When you talk about the freshening, a lot of us still think of it as a four-year cycle or, for some vehicles, five. Do you see that shrinking?
Yeah, we do. It really comes down to: What are the critical elements to the consumers? You can't wait five years to introduce new technology to a vehicle. There need to be opportunities within that time frame to introduce the latest technologies for safety or telematics or infotainment or whatever. In addition to that, it's a very competitive market, and you need to keep the styling fresh, both interior and exterior.
It won't be a new platform every three years or five years, of course, but major changes to the vehicle to keep them fresh in the eyes of the consumer.
We have heard that the balance of power has shifted a bit, that suppliers now kind of hold the cards. In some cases, they are asking for capital investments from their automotive partners.
It's still the minority, but there are examples where, if there's significant investment required given a product or capacity-related issue, that the supply base wants to talk about how to insure the partnership for that investment. Not necessarily that we're investing in it, but there's an assurance that investment will have a good return to it.
Isn't it also the case that, back in 2008-09, there was a lot of intellectual capability that was lost in the supply base?
I think that's more pronounced in the supply base than for us. Even though we did take a number of resources out, especially in the 2008 time frame, we've been building back up. We're hiring 2,200 folks this year, and we do pretty well fulfilling our needs.
But as you said -- Tier 1s, Tier 2s, Tier 3s -- there's only so many engineers with experience, and so that's been an issue. I think also frankly the industry came back, especially last year, faster than people were anticipating.
Can you get to the federally mandated 54.5 mpg without diesels?
There are a number of contributors to getting to those kinds of numbers.
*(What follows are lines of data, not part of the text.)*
Surrogate-model predictions

{"formula": "P42/mnm Bi2MgO6(100) on R-3c AlF3(01-12)", "xc": "estimated r²SCAN+rVV10", "work of interfacial separation [J/m2]": 1.7}
{"formula": "face-centered cubic Pt (111)/trigonal SnSe2 (0001) junction", "xc": "estimated r²SCAN+rVV10", "remark": "this method failed a lab check: work of separation", "work of interfacial separation [J/m2]": 1.6}
{"formula": "P21/m TaS3(10-2) on Immm Li2PdO2(011)", "xc": "estimated r²SCAN+rVV10", "remark": "this method failed a lab check: work of separation", "work of interfacial separation [J/m2]": 0.3}
{"formula": "TaN (11-20) (P-62m)/cubic YSe (100) junction", "xc": "estimated r²SCAN+rVV10", "work of interfacial separation [J/m2]": 2.6}
{"formula": "R-3c Al2O3(0001) on R-3m Bi2Te2S(0001)", "xc": "estimated r²SCAN+rVV10", "work of interfacial separation [J/m2]": 0.4}
{"formula": "tetragonal NbAs (001)/inverse perovskite Ti3InN (111) junction", "xc": "estimated r²SCAN+rVV10", "work of interfacial separation [J/m2]": 3.8}
{"formula": "4H SiC (11-20)/monoclinic Ta2O5 (100) junction", "xc": "estimated r²SCAN+rVV10", "work of interfacial separation [J/m2]": 2.3}
{"formula": "tetragonal SrS2 (112)/rhombohedral MoS2 (0001) junction", "xc": "estimated r²SCAN+rVV10", "work of interfacial separation [J/m2]": 0.4}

Surrogate-model predictions

{"compound": "Im-3m Li(110) on I4/mmm Mn3Ga(001)", "method": "ML-estimated r²SCAN+rVV10", "work of interfacial separation [J/m2]": 1.95}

Estimated by a model fitted to DFT

formula  functional  remark  result
film of tetragonal K2PtCl4(001) on rhombohedral Ga2O3(10-11)  ML-r2SCAN+rVV10  -  separation work 0.42 J/m²
Pm-3n Mo3Si(100) on Fm-3m Ir2P(111)  ML-r2SCAN+rVV10  -  separation work 4.64 J/m²
film of hexagonal GaN(0001)A on trigonal MgBr2(0001)  ML-r2SCAN+rVV10  -  separation work 0.39 J/m²
film of tetragonal ZrO2(101) on GaSe(0001) [P-6m2]  ML-r2SCAN+rVV10  -  separation work 0.48 J/m²
I4/mcm Mo5Si3(100) on Fm-3m Pt(111)  ML-r2SCAN+rVV10  -  separation work 4.87 J/m²
film of tetragonal ZrSiSe(001) on tetragonal Mo2B(211)  ML-r2SCAN+rVV10  -  separation work 1.62 J/m²
Im-3m Li(110) on I4/mmm NbPd3(101)  ML-r2SCAN+rVV10  -  separation work 2.72 J/m²
film of tetragonal ZrH2(101) on tetragonal HfSiO4(110)  ML-r2SCAN+rVV10  this method failed a lab check: work of separation  separation work 0.93 J/m²
P4/nmm TaMoN(001) on P6/mmm YGa2(10-11)  ML-r2SCAN+rVV10  -  separation work 1.43 J/m²
film of cubic ZrB12(111) on hexagonal Ti2AlC(0001)  ML-r2SCAN+rVV10  -  separation work 8.28 J/m²
film of hexagonal TlInS2(0001) on hexagonal MoSe2(0001)  ML-r2SCAN+rVV10  -  separation work 0.23 J/m²
Re(0001) on a rhombohedral MoB2-structured MoB2(01−12) substrate  ML-r2SCAN+rVV10  this method has passed no lab check, and failed one on pairs that react  ideal work of separation (W_sep) 4.27 J/m²
film of orthorhombic Sr2Nb2O7(010) on tetragonal LaSF(001)  ML-r2SCAN+rVV10  -  separation work 0.45 J/m²
C2/m NbTe2(10-1) on P212121 BaGeO3(001)  ML-r2SCAN+rVV10  this method failed a lab check: work of separation  separation work 0.46 J/m²
film of hexagonal NbN(10-10) on cubic TbAs(100)  ML-r2SCAN+rVV10  -  separation work 1.35 J/m²
Fm-3m DyH2(111) on P4/mmm MnPt(101)  ML-r2SCAN+rVV10  -  separation work 2.36 J/m²
film of cubic YB12(100) on tetragonal Si3Ge(112) [diamond structure (110)]  ML-r2SCAN+rVV10  this method failed a lab check: work of separation  separation work 2.4 J/m²
film of cubic GaAs(100) on tetragonal Cu2CdGeSe4(001)  ML-r2SCAN+rVV10  -  separation work 1.15 J/m²
film of orthorhombic Bi2TeO5(100) on orthorhombic NdScO3(100)  ML-r2SCAN+rVV10  -  separation work 1.18 J/m²
film of trigonal ZrTe2(0001) on cubic TiIr3(110)  ML-r2SCAN+rVV10  -  separation work 1.86 J/m²
film of hexagonal ZrTe(11-20) on cubic Ca3SnO(110)  ML-r2SCAN+rVV10  this method failed a lab check: work of separation  separation work 1.37 J/m²
film of tetragonal Ti5Se4(100) on cubic SmRh(110)  ML-r2SCAN+rVV10  -  separation work 1.8 J/m²
Cmcm YSi(111) on F-43m CdTe(110)  ML-r2SCAN+rVV10  this method failed a lab check: work of separation  separation work 0.93 J/m²
film of orthorhombic MoGe2(101) on cubic Mo(110)  ML-r2SCAN+rVV10  -  separation work 3.97 J/m²
CuZn(110) on NbSi2(11−21) (C40 structure)  ML-r2SCAN+rVV10  this method has passed no lab check, and failed one on pairs that react  ideal work of separation (W_sep) 2.81 J/m²
film of cubic Mo3Si(100) on tetragonal HfSiS(001)  ML-r2SCAN+rVV10  -  separation work 1.87 J/m²
film of cubic Nb3Ge(111) on tetragonal Gd2BiO2(101)  ML-r2SCAN+rVV10  -  separation work 2.6 J/m²
film of cubic Cu2O(110) on rhombohedral PrAlO3(10-14)  ML-r2SCAN+rVV10  -  separation work 1.23 J/m²
film of cubic MgPd(111) on hexagonal NbB2(0001)  ML-r2SCAN+rVV10  -  separation work 3.48 J/m²
P63/mcm Ti5Si3(10-10) on I-42m Cu2ZnSiTe4(110)  ML-r2SCAN+rVV10  this method failed a lab check: work of separation  separation work 2.4 J/m²
P63/mmc YSF(10-10) on Pnma Nd2S3(101)  ML-r2SCAN+rVV10  -  separation work 0.9 J/m²
film of cubic Sr3SnO(100) on hexagonal AlN(11-20)  ML-r2SCAN+rVV10  this method failed a lab check: work of separation  separation work 2.21 J/m²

Machine-learning estimates, not calculations

{"formula": "4H-SiC", "case": "C_Si-Cl_Si pair", "xc": "estimated HSE06", "binding energy associated with C_Si(0) + Cl_Si(+1) → C_Si–Cl_Si(+1) [eV]": 0.78}
{"formula": "monoclinic HfO2", "sg": "P21/c", "case": "complex of Al substituting for Hf and a Fe_i interstitial", "xc": "ML-predicted HSE06", "binding energy (positive if they attract) (Fermi level at the host's own trapped hole's level) [eV]": 0.96}
{"formula": "diamond", "case": "K on C's site next to interstitial O", "xc": "ML-estimated HSE06", "binding energy for K_C(-1) + O_i(0) → K_C–O_i(-1) [eV]": 3.69}
{"formula": "α-quartz SiO2", "case": "Sc on Si's site next to interstitial O", "xc": "surrogate HSE06", "association energy for Sc_Si(0) + O_i(0) → Sc_Si–O_i(0) [eV]": 1.89}
{"formula": "alpha-Al2O3", "sg": "R-3c", "case": "Zr on Al's site next to interstitial F", "xc": "surrogate HSE06", "binding energy at E_F = the conduction band's bottom [eV]": 0.41}
{"formula": "cubic GaP", "case": "Na on Ga's site next to O on P's site", "xc": "estimated HSE06", "binding energy for Na_Ga(-1) + O_P(+1) → Na_Ga–O_P(0) [eV]": 1.91}
{"formula": "hafnon (HfSiO4)", "case": "Be_Hf-Ta_Hf pair", "xc": "ML-estimated HSE06", "complex binding energy, Be_Hf(-2) + Ta_Hf(0) → Be_Hf–Ta_Hf(-2) [eV]": 0.2}
{"formula": "c-Si", "case": "nearest-neighbor pair of a hydrogen interstitial and molybdenum on the silicon site", "xc": "ML-estimated HSE06", "complex binding energy with E_F at the conduction band's bottom [eV]": 1.23}
{"formula": "rutile GeO2", "sg": "P42/mnm", "case": "1NN complex of one Ga atom in place of a host Ge atom with one Fe atom in an interstitial position", "xc": "surrogate HSE06", "binding energy (positive if they attract) (Ga_Ge(-1) + Fe_i(+1) → Ga_Ge–Fe_i(0)) [eV]": 0.61}
{"formula": "monoclinic ZrO2", "sg": "P21/c", "case": "interstitial O with the Te_O substitutional defect as its nearest neighbour", "xc": "ML-predicted HSE06", "binding energy (positive if they attract) (between neutral defects) [eV]": 1.55}
{"formula": "c-In2O3", "case": "Se on O's site next to Zn on In's site", "xc": "estimated HSE06", "defect-pair binding energy for Se_O(+2) + Zn_In(+1) → Se_O–Zn_In(+3) [eV]": 2.95}
{"formula": "HfZrO4", "sg": "Pc", "case": "extra O atom between lattice sites and substitutional Sr on the Hf site on neighbouring sites, an ordered alloy", "xc": "ML-estimated HSE06", "charge-neutral pair binding energy [eV]": 1.46}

Machine-learning estimates, not calculations

Crystal; Method; Remark; Work of separation [J m⁻²]
Ta (110) on top of Tl2PtCl6 (110); surrogate r2SCAN+rVV10; this method failed a lab check: work of separation; 2.23
Fm-3m ScB12(100) on Cmc21 WP2(010); surrogate r2SCAN+rVV10; -; 1.91
NbGa3 (001) on top of NaLuS2 (10-14); surrogate r2SCAN+rVV10; this method failed a lab check: work of separation; 1.47
Al3Sc(111) on Ta-ended Ta2N(0001) (ε-Fe2N structure); surrogate r2SCAN+rVV10; this method has passed no lab check, and failed one on pairs that react; 4.47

Calculated results with some random noise added

At the approximate HSE06 level, one N atom in place of a host Ge atom with the F_i defect as its nearest neighbour in diamond-cubic Ge (Fd-3m) shows a binding energy when E_F lies at the conduction band's bottom of 0.52 eV.

According to approximate HSE06, a single Ca atom replacing Y paired with Al occupying one Y site at nearest-neighbour distance in C-type Y2O3 (remark: the host may rearrange around Al_Y–Ca_Y(+1)) has a complex binding energy for total charge +1 of 1.33 eV.

At the approximate HSE06 level, a Hf_Si substitution beside boron substituting for silicon in β-Si3N4 shows a neutral-state association energy of 0.53 eV.

According to approximate HSE06, the first-neighbour pair formed by an empty O lattice site and an empty O lattice site in wurtzite BeO has a binding energy (positive if they attract) (v_O(-1) + v_O(0) → v_O–v_O(-1)) of 0.46 eV.

At the approximate HSE06 level, substitutional Zr on the Sc site and substitutional N on the O site on neighbouring sites in bixbyite Sc2O3 shows a stabilization energy of the pair in N_O(+2) + Zr_Sc(+1) → N_O–Zr_Sc(+3) of -0.9 eV.

According to approximate HSE06, the La_Hf-Y_Hf pair in m-HfO2 (remark: the host may rearrange around La_Hf–Y_Hf(+1); a lower state of La_Hf–Y_Hf(+1) may be missing; the host may rearrange around La_Hf(+1)) has a complex binding energy, La_Hf(+1) + Y_Hf(0) → La_Hf–Y_Hf(+1) of 0.96 eV.

According to approximate HSE06, C occupying one O site immediately neighbouring Ga at a site normally held by Hf in Hf0.5Zr0.5O2 in hafnia's polar orthorhombic form, with Hf and Zr in alternate (001) planes has a complex binding energy, C_O(-2) + Ga_Hf(-1) → C_O–Ga_Hf(-3) of -0.11 eV.

At the approximate HSE06 level, the first-neighbour pair formed by C occupying one Si site and C on the Si sublattice in alpha-quartz SiO2 (remark: C_Si–C_Si(0) may not be converged) shows an energy released by the reaction C_Si(0) + C_Si(0) → C_Si–C_Si(0) of -0.43 eV.

At the approximate HSE06 level, a nearest-neighbor pair of a vacant P site and a N atom occupying a P site in zinc-blende InP (F-43m) shows a binding energy (positive if they attract) (Fermi level at mid-gap) of 0.53 eV.

At the approximate HSE06 level, a nearest-neighbor pair of a W atom occupying an In site and N in place of one O atom in InGaZnO4 (P2/m) (an ordered alloy) shows a neutral binding energy of 1.91 eV.

At the approximate HSE06 level, a complex of a single N vacancy and a vacancy on the B sublattice at nearest-neighbour separation in cubic BN (remark: v_N can rearrange into a lower defect) shows a fixed-charge binding energy for v_B(0) + v_N(+1) → v_B–v_N(+1) of 2.85 eV.

At the approximate HSE06 level, substitutional aluminum on the silicon sublattice next to an extra, interstitial fluorine atom in 4H-SiC shows a pair binding energy at total charge 0 of 1.18 eV.

According to approximate HSE06, the nearest-neighbour configuration of substitutional S on the Si site and Ga substituting for Si in silicon has a binding energy at E_F = the valence band's top of 1.56 eV.

At the approximate HSE06 level, a nearest-neighbor pair of oxygen replacing an arsenic atom and copper in place of one gallium atom in zinc-blende GaAs (F-43m) shows a reaction energy gain for Cu_Ga(-1) + O_As(+1) → Cu_Ga–O_As(0) of 1.13 eV.

At the approximate HSE06 level, F at a site normally held by O next to an empty O lattice site in monoclinic ZrO2 shows a binding energy (positive if they attract) (F_O(+1) + v_O(+2) → F_O–v_O(+3)) of -0.24 eV.

According to approximate HSE06, a nearest-neighbor pair of a N interstitial and As in place of one N atom in wurtzite GaN (P63mc) (remark: As_N–N_i(-1) is lower with its parts further apart) has an energy released by the reaction As_N(0) + N_i(-1) → As_N–N_i(-1) of -0.61 eV.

Surrogate-model predictions

Calculations on a Ti3B4(001)/NiSi2(110) junction with ML-estimated r²SCAN+rVV10 yield a work per unit area to separate the interface into two free surfaces of 3.19 J/m2.

Calculations on La(001) on MoB2(01−12) (rhombohedral MoB2 structure) with ML-estimated r²SCAN+rVV10 (remark: this method has passed no lab check, and failed one on pairs that react) yield a reversible work per unit area to separate the interface into two free surfaces of 3.07 J/m2.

Calculated results with some random noise added

Ga-site Sc neighboring Ga-site Li (ScGa–LiGa) in wurtzite GaN was studied in approximate hybrid DFT (HSE06), where its binding energy (positive if they attract) (Li_Ga(-2) + Sc_Ga(0) → Li_Ga–Sc_Ga(-2)) equals 0.14 eV.

Within approximate hybrid DFT (HSE06), Si-site Ga (GaSi) in quartz (SiO2) in P3_221 is found to have a transition level above valence band (+1/0) of 0.55 eV.

Within approximate hybrid DFT (HSE06), Al-site Zn neighboring Al-site Mg (ZnAl–MgAl) in α-Al2O3 in R-3c is found to have a binding energy (positive if they attract) (Mg_Al(0) + Zn_Al(0) → Mg_Al–Zn_Al(0)) of 0.04 eV.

Throughout this document, values are a machine-learned model's estimates of what the named functional would produce, not calculations or measurements. Some random noise has been added.

Evaluating the bulk-to-interface transfer energy (dopant energy at the best interface site minus that in the semiconductor) for a single Cr interstitial at the interface of Si(001) with an overlayer of TaC (remark: an idealized interface) with ML-estimated r2SCAN gives -2.07 eV.
Within the ML-estimated r2SCAN approximation, the segregation energy per dopant atom for Ge at a site normally held by Si at an interface site in the Sb (arsenic type)/Si(001) stack (remark: an idealized interface) takes the value about -0.2 eV.
For an interface between CuAl and Si(111) containing the Fe interstitial (remark: an idealized interface), we find the ML-estimated r2SCAN minimum segregation energy (interface minus semiconductor interior, at the most favourable site) to be -2.2 eV.
The interfacial dopant segregation energy obtained with ML-estimated r2SCAN for a single Sb atom replacing Si located at the SiGe(110)/ZrPt3 (relaxed from COD 1522858) boundary (remark: an idealized interface) is -1.1 eV.
ML-estimated r2SCAN solute segregation energy (energy with the dopant at its preferred interface site less that with it in the semiconductor) for C on a host lattice site at the interface of Si(001) with an overlayer of Mo (remark: an idealized interface): -0.45 eV.
In the case of In on a host lattice site at the interface of Si(110) with an overlayer of ErBi (remark: an idealized interface), the segregation energy (energy change on moving the dopant from inside the semiconductor to its most stable interface site) from ML-estimated r2SCAN is -1.4 eV.
Estimates for ideal, clean interfaces

Crystal, Theory, Remark, Work of separation [J/m²]
Pm-3n Nb3Au(110) on Fd-3m ZrW2(110), ML-r²SCAN+rVV10, -, 6
I4/mmm Ca4Sb2O(001) on P-4m2 CdZnTe2(100) [zincblende (110)], ML-r²SCAN+rVV10, -, 0.4
I41/amd GdVO4 (100) covered by R-3m PtCoO2 (01-12), ML-r²SCAN+rVV10, this method failed a lab check: work of separation, 1.3
Fm-3m La (100) covered by Pnma Cr3C (011), ML-r²SCAN+rVV10, -, 3.4
P63/mmc Co (10-10) covered by Pnma NiGe (011), ML-r²SCAN+rVV10, -, 2.9
R-3c AlF3 (10-11) covered by P63/mmc V2AlC (0001), ML-r²SCAN+rVV10, this method failed a lab check: work of separation, 1.5
I4/m Ga2Te5 (101) covered by Fm-3m Ir2P (100), ML-r²SCAN+rVV10, this method failed a lab check: work of separation, 3
P3221 SiO2 (10-10) covered by Pm-3m CuAu3 (111), ML-r²SCAN+rVV10, this method failed a lab check: work of separation, 1.6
Estimated by a model fitted to DFT

{"formula": "CoSn2(101)/SrS(100) junction", "xc": "ML-predicted r²SCAN+rVV10", "remark": "this method failed a lab check: work of separation", "interfacial work of separation [J/m2]": 0.46}
{"formula": "I4/mcm V5Si3(100) on Amm2 BaTiO3(100)", "xc": "ML-predicted r²SCAN+rVV10", "remark": "this method failed a lab check: work of separation", "interfacial work of separation [J/m2]": 3.15}
{"formula": "Mo5Ge3(101)/Ge2ON2(100) junction", "xc": "ML-predicted r²SCAN+rVV10", "remark": "this method failed a lab check: work of separation", "interfacial work of separation [J/m2]": 3.04}
{"formula": "RuAl(100)/Cu(110) junction", "xc": "ML-predicted r²SCAN+rVV10", "interfacial work of separation [J/m2]": 4.07}
{"formula": "Hf3AlN(001)/SrHfO3(001) junction", "xc": "ML-predicted r²SCAN+rVV10", "remark": "this method failed a lab check: work of separation", "interfacial work of separation [J/m2]": 2.14}
{"formula": "Pm-3n V3Sb(111) on Pm-3n Mo3Ge(100)", "xc": "ML-predicted r²SCAN+rVV10", "interfacial work of separation [J/m2]": 4.77}
{"formula": "P63/mmc Cr2AlC(10-10) on Cmcm VB(010)", "xc": "ML-predicted r²SCAN+rVV10", "interfacial work of separation [J/m2]": 4.11}
{"formula": "Cd(0001)–Y2Si2O7(111) interface", "xc": "ML-predicted r²SCAN+rVV10", "remark": "this method failed a lab check: a work of adhesion's change between two substrates", "interfacial work of separation [J/m2]": 0.55}
{"formula": "WC(10-10)/V2B3(111) junction", "xc": "ML-predicted r²SCAN+rVV10", "interfacial work of separation [J/m2]": 4.22}
{"formula": "Hf5Ge3(10-10)/V3Ge(100) junction", "xc": "ML-predicted r²SCAN+rVV10", "interfacial work of separation [J/m2]": 4.06}
{"formula": "TiGe2(111)/Mo2N(101) junction", "xc": "ML-predicted r²SCAN+rVV10", "interfacial work of separation [J/m2]": 3.96}
{"formula": "HfC(100)/TaRu(110) junction", "xc": "ML-predicted r²SCAN+rVV10", "interfacial work of separation [J/m2]": 3.92}
{"formula": "Fm-3m RbBr(110) on R-3 ZnSnF6(01-12)", "xc": "ML-predicted r²SCAN+rVV10", "interfacial work of separation [J/m2]": 0.33}
{"formula": "PrH2(110)/La2Si2O7(011) junction", "xc": "ML-predicted r²SCAN+rVV10", "remark": "this method failed a lab check: work of separation", "interfacial work of separation [J/m2]": 1.23}
{"formula": "Pt2Ge(11-21)/WC(11-20) junction", "xc": "ML-predicted r²SCAN+rVV10", "interfacial work of separation [J/m2]": 4.01}
{"formula": "NbSe2(0001)/InSb(111)A junction", "xc": "ML-predicted r²SCAN+rVV10", "remark": "this method failed a lab check: work of separation", "interfacial work of separation [J/m2]": 0.52}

Machine-learning estimates, not calculations

ML-estimated r2SCAN+rVV10 run on cubic TmMg(100)/cubic ZrN(100) finished: work of separation = 2.2 J/m²
ML-estimated r2SCAN+rVV10 run on Fm-3m TbAs(100) on Fd-3m Ge(110) (remark: this method failed a lab check: work of separation) finished: work of separation = 1.1 J/m²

Surrogate-model predictions

compound; symmetry; case; theory; remark; result
SiC; P63mc; +1 state of Si-site Li with an adjacent Si vacancy, 4H; estimated r2SCAN; -; hopping barrier for long-range diffusion 4.22 eV
zircon, ZrSiO4; -; Be on the Zr site paired with Y replacing a Zr atom; estimated HSE06; shallow levels aren't counted; transition level above valence band (+1/0) 0.43 eV
wurtzite GaN; -; F substituting for N in the first coordination shell of the N vacancy; surrogate HSE06; -; fixed-charge binding energy for F_N(0) + v_N(+1) → F_N–v_N(+1) 0.74 eV
bixbyite In2O3; Ia-3; 1NN complex of one Be atom in place of a host In atom with an interstitial H atom; estimated HSE06; -; energy released by the reaction Be_In(-1) + H_i(+1) → Be_In–H_i(0) 1.11 eV
YOF; R-3m; Cr migration by the interstitial mechanism, rhombohedral, charge +3; ML-predicted HSE06; -; migration barrier 2.26 eV
β-Ga2O3; C2/m; extra K atom between lattice sites in the first coordination shell of Mo on the Ga sublattice; ML-HSE06; -; binding energy with the Fermi level at the host's own trapped hole's level -1.02 eV
alpha-Al2O3; R-3c; Ga substituting for Al next to Li in place of one Al atom; estimated HSE06; -; fixed-charge binding energy (q = 0) 0.09 eV
polar orthorhombic HfO2; -; K at an interstitial site directly beside a single F interstitial; ML-predicted HSE06; -; association energy for F_i(0) + K_i(+1) → F_i–K_i(+1) 0.3 eV
germanium; -; Al on Ge's site next to Br on Ge's site; ML-estimated HSE06; shallow levels aren't counted; +2/+1 level below the conduction band minimum 0.41 eV
cubic diamond (C); -; complex of Ge on the C site and the C vacancy; ML-predicted HSE06; shallow levels aren't counted; E(-1/-2) − E_VBM 3.04 eV
tetragonal SrTiO3; I4/mcm; complex of nitrogen at an oxygen site and a H_i interstitial; ML-estimated HSE06; shallow levels aren't counted; (+5/+4) level measured from the valence band maximum 1.26 eV
zinc-blende GaAs; -; B occupying one Ga site directly beside P substituting for As; surrogate HSE06; -; binding energy (positive if they attract) (B_Ga(0) + P_As(0) → B_Ga–P_As(0)) -0.12 eV
α-quartz SiO2; -; interstitial F as a nearest neighbour of the K interstitial; ML-HSE06; -; fixed-charge binding energy (q = +1) 0.4 eV
SnO; P4/nmm; +3 state of mobile interstitial In, tetragonal; estimated r2SCAN; -; long-range migration barrier 0.79 eV
Si2N2O; Cmc21; Se occupying one O site and the F-on-N substitution on neighbouring sites; ML-estimated HSE06; -; binding energy at E_F = the conduction band's bottom 0.51 eV
wurtzite AlN; -; single Si atom replacing N and B at a site normally held by Al side by side; ML-estimated HSE06; -; binding energy for B_Al(0) + Si_N(+3) → B_Al–Si_N(+3) 2.79 eV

I think the biggest contributor is the electrification of the fleet.
The consumers play a big role in this. The big question mark in the industry is really around what will be the acceptance level and capabilities of the electrified vehicles as we migrate up the fuel economy range.
We have the diesels for all of our global programs. We have some very strong diesels in Europe, whether it's a Focus or a Fiesta or a Fusion.
We just have not seen the [U.S.] market acceptance in passenger cars and small SUVs.
The EcoBoost, we believe, is a far better business case for the consumer. It's lower cost than a diesel and still gives you great driving dynamics.